One does not simply walk into a speaking slot
According to Cvent, there are several actionable items someone looking to speak can undertake when encountering their first speaking role. While I largely agree with the advice of knowing the audience, engaging the audience, setting oneself apart, and selling oneself as the expert versus selling a specific product, it's worth exploring one point a bit deeper in terms of letting event organizers know of your availability.
Becoming a regular industry speaker is a process
Breaking into a speaking circuit can be difficult for some. There is often an expectation with those newer to an industry that it's just a matter of "being discovered" by hard working conference organizers, but as someone that has held every role in the conference world as an owner, organizer, sponsor, speaker, and attendee, I have found there are several actionable items you can undertake to improve your chances drastically.
1.) Similar to becoming an authoritative writer, the first step is to start. Commit to the process. It will absolutely be a process and not a singular action.

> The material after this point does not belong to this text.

itself changed their energies by up to 0.05 eV. DD-RSH-CAM wasn't run in that cell, and its energies at those charges are given the same changes. A still larger cell might move a level by up to as much again, either way. Any other charge takes the change of the nearest one that was repeated.", "As the Fermi level rises through the gap, the defect's charge goes from +1 to 0, then −1, then −2. (+1/0) lies 0.04 eV above the valence-band top and 1.47 eV below the conduction-band bottom. (0/−1) lies 0.56 eV above the valence-band top and 0.95 eV below the conduction-band bottom. (−1/−2) lies 1.24 eV above the valence-band top and 0.27 eV below the conduction-band bottom.", "Counting from the valence-band top, the study from r²SCAN+rVV10's energies, in HSE06's gap of 1.5 eV, has (+1/0) at 0.06 eV; (0/−1) at 0.55 eV; (−1/−2) at 1.22 eV. That puts (+1/0) 1.44 eV, (0/−1) 0.96 eV and (−1/−2) 0.28 eV below HSE06's conduction-band bottom.", "At a charge of +1, with two unpaired electrons and 62% of the atoms' spin on five W, it has 6 Se at 2.71 to 2.75 Å, where W had 6 Se at 2.52 Å. At a charge of 0, with one unpaired electron and 76% of the atoms' spin on four W, it has 6 Se at 2.70 to 2.82 Å and 2 W at 3.18 Å, where W had 6 Se at 2.52 Å and 2 W at 3.30 Å. At a charge of −1, it has 6 Se at 2.72 to 2.82 Å and 2 W at 3.16 Å, where W had 6 Se at 2.52 Å and 2 W at 3.30 Å, and lies 0.3 Å off the site. At a charge of −2, with one unpaired electron and 68% of the atoms' spin on two W and two Se, it has 6 Se at 2.75 to 2.82 Å and 2 W at 3.24 Å, where W had 6 Se at 2.52 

["Si", 0.4879, 0.1402, 0.8263], ["O", 0.1908, 0.4481, 0.5262], ["O", 0.7977, 0.0266, 0.9601], ["O", 0.128, 0.2575, 0.7902], ["O", 0.9497, 0.7556, 0.9703], ["Si", 0.4684, 0.757, 0.9079], ["O", 0.464, 0.2353, 0.5039], ["O", 0.0621, 0.8342, 0.779], ["Si", 0.4857, 0.2781, 0.5493], ["O", 0.4201, 0.8216, 0.5048], ["O", 0.2949, 0.3702, 0.8363], ["O", 0.1485, 0.9643, 0.8934], ["O", 0.4303, 0.2557, 0.7104], ["O", 0.0281, 0.7554, 0.547], ["O", 0.3274, 0.6176, 0.7992], ["O", 0.5489, 0.4693, 0.8257], ["Si", 0.9514, 0.8406, 0.5804], ["Si", 0.6386, 0.4546, 0.867], ["Si", 0.2652, 0.4973, 0.6463], ["Si", 0.9312, 0.779, 0.6665], ["O", 0.7204, 0.771, 0.8329], ["O", 0.7981, 0.2701, 0.6063], ["O", 0.2604, 0.7515, 0.4492], ["O", 0.0153, 0.8122, 0.7045], ["O", 0.4782, 0.8163, 0.6954], ["O", 0.2837, 0.3528, 0.6577], ["O", 0.8168, 0.5019, 0.6121], ["O", 0.3876, 0.5696, 0.6611], ["O", 0.8071, 0.4151, 0.6886], ["O", 0.4499, 0.7455, 0.9562], ["O", 0.3662, 0.3847, 0.9892], ["O", 0.1735, 0.2287, 0.7152], ["O", 0.1165, 0.1196, 0.9866], ["O", 0.6854, 0.2182, 0.7152], ["Nb", 0.3434, 0.5008, 0.5512], ["Si", 0.4649, 0.688, 0.5199], ["Si", 0.6891, 0.6334, 0.4711], ["O", 0.1916, 0.909, 0.5008], ["Si", 0.5816, 0.237, 0.9116], ["Si", 0.9064, 0.6536, 0.9375], ["O", 0.8032, 0.854, 0.5849]]}, "definitions": "The barrier for holes is the channel's valence edge less the insulator's, and that for electrons is the insulator's conduction edge less the channel's. By our own rule, the glass's valence edge passes over one filled level for every 20 anions, which in oxides usually puts it 0.2 to 0.7 eV under the highest, and with nitrogen can put it further. Its conduction edge passes over up to as many empty levels that are spread over fewer than ten atoms.", "run_times": ["r²SCAN and HSE06 on the channel's crystal in our DFT code (8 atoms): 26 s on 16 vCPUs (Intel Xeon).", "melt, quench and vibrations of the glass with PET-MAD, 6 runs (113 atoms): 2,603 to 3,051 s each on 4 vCPUs (AMD EPYC).", "r²SCAN relaxation of the glass in our DFT code, 6 runs (113 atoms): 96 to 999 s each on 16 vCPUs (AMD EPYC, Intel Xeon).", "levels of the glass in our DFT code, once with HSE06 and twice with dielectric-dependent PBE0, 6 runs (113 atoms): 192 to 512 s each on 16 vCPUs (AMD EPYC, Intel Xeon).", "melt and quench of the insulator on the channel with PET-MAD, 10 runs (229 atoms): 952 to 2,413 s each on 16 vCPUs (AMD EPYC).", "r²SCAN relaxation of the stack in our DFT code, 10 runs (229 atoms): 85 to 433 s each on 16 vCPUs (AMD EPYC, Intel Xeon)."]}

2.) Research and plan around the topics you want to speak on that will have the most impact on your goals.
3.) Be productive. Write that blog post, do the podcast interview, interview other experts. This is a critical element as the only way to establish oneself as a topical expert is to prove by contextually showing it off in some sort of media format that conference organizers can reference.

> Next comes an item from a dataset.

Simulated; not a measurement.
{"formula": "Ca8PdIn2", "space_group": "C2/m", "property": "plasma frequency and Fermi velocity", "method": {"name": "r²SCAN", "program": "The DFT code and BoltzTraP2 26.3.1", "known_error": "In our tests on 28 metals, its plasma frequencies missed the measured ones by 13% in the median and were mostly too high, most of all in the magnets Fe and FeSn, at 1.7 and 2.6 times the measured."}, "notes": ["BoltzTraP2 interpolated the bands from 1352 irreducible k-points. The sums over the Fermi surface are at 300 K, without spin–orbit coupling. The plasma frequency is Drude's, unscreened. All electrons are taken to have one mean free path λ, which isn't calculated. Correlations that make electrons heavier are left out."], "values": {"plasma_frequency_eV": 2.08, "rms_fermi_velocity_1e5_m_per_s": 2.65, "resistivity_times_mean_free_path_1e-16_ohm_m2": 32.6, "lowest_plasma_frequency_eV": 1.79, "highest_plasma_frequency_eV": 2.29, "resistivity_times_mean_free_path_along_best_axis_1e-16_ohm_m2": 27.5, "resistivity_times_mean_free_path_along_worst_axis_1e-16_ohm_m2": 41.6}, "structure": {"cell": {"a": 18.701, "b": 5.446, "c": 7.278, "beta": 108.46}, "sites": [["Ca", "4i", 0.0962, 0, 0.4268], ["Ca", "4i", 0.1521, 0, 0.9518], ["Ca", "4i", 0.2936, 0, 0.7104], ["Ca", "4i", 0.4782, 0, 0.2117], ["Pd", "2a", 0, 0, 0], ["In", "4i", 0.3188, 0, 0.2929]], "relaxed_in": "r²SCAN", "starting_structure": "a calculated one from the Alexandria database"}, "ground_state": {"method": "r²SCAN", "program": "dft", "energy_above_hull_meV_per_atom": 46, "magnetic_order": "none"}, "notes_on_the_results": {"notes": ["The plasma frequency is 2.29 eV at 14° from [10−1], 2.13 along b and 1.79 at 33° from the normal to the ab plane, with a root mean square of 2.08. On their own k-mesh, these sums have 0.76 states per eV and atom at the Fermi level.", "The resistivity times λ is 27.5 × 10⁻¹⁶ Ω m² at 12° from [10−1], 31.6 along b and 41.6 at 30° from the normal to the ab plane, with a harmonic mean of 32.6."]}, "run_times": {"this_property": ["r²SCAN single point with band energies, 7 runs (11 atoms, 144 k-points): from 15 s (bands at 70 k-points) to 45 s (bands at 1,352 k-points) on 16 vCPUs (AMD EPYC), summing to 2.9 min.", "BoltzTraP2, band interpolation and Boltzmann transport, 4 runs (11 atoms, 7 bands): from 2 s (70 irreducible k-points) to 8 s (1,352 irreducible k-points) on 4 vCPUs (Intel Xeon), summing to 14 s.", "Together these used 48 vCPU-minutes."]}}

4.) Be everywhere. If you create your material in a vacuum, it may as well not exist. Promote your content everywhere you have a voice across social. It is easier if you can analogize your goal in becoming a speaker to be that of becoming a top industry influencer and take the required steps to get there.
5.) Pitch. Pitch. Pitch. This is often and will almost certainly continue to be a hot topic in every industry in terms of speaker selection. However, especially when you are new to a field or have never spoken at an industry event before, it is exceptionally difficult to be chosen to be a speaker at that next great industry event if you don't actually pitch the event.
Organizers are often inundated by pitches and while attempts are often made to ensure a diversity of voices by trying to find those voices beyond the pitches, your odds of being selected increase significantly when you simply go through the effort of pitching the event. Don’t let the outcome of your success as a speaker be wholly dependent upon the reduced odds of being pulled into an event by external forces. Pitching is the single most critical element in becoming a speaker. Do the work. I cannot emphasize this enough.
Pitching events to establish oneself as an authoritative expert is so important, it's worth discussing why.
Being a speaker is like being a salesperson
To best explain, we can look at a parallel in the business world: sales. A salesperson, when faced with inbound leads drying up, still has the responsibility to manage their pipeline. Within sales roles, if the inbound leads are light, it will fall to you to fill it via outbound prospecting and pitching when necessary.
Demand generation in the speaking world requires establishing yourself unequivocally as an expert and putting yourself into as many near speaking opportunities as possible, such as the blog posts and podcast interviews mentioned previously in order to drive those inbound speaking requests. However, it is incumbent to the aspiration speaker to pitch events if one wants to be considered.
Once one has overcome pitch exhaustion and received decent audience scores, other events will seek you out. This is the authority transfer, where a conference that is perceived as the authoritative source on a subject transfer that authority, by proxy, to the speaker.
After a new speaker masters the stage through the 60 minutes of terror, he or she receives that authoritative boost, the information conveyed comes off as more credible and the opportunities will come.
Similar to the sales analogy, when the inbound requests to join the speaker circuit are light, it's your job to pitch the events you want to be at.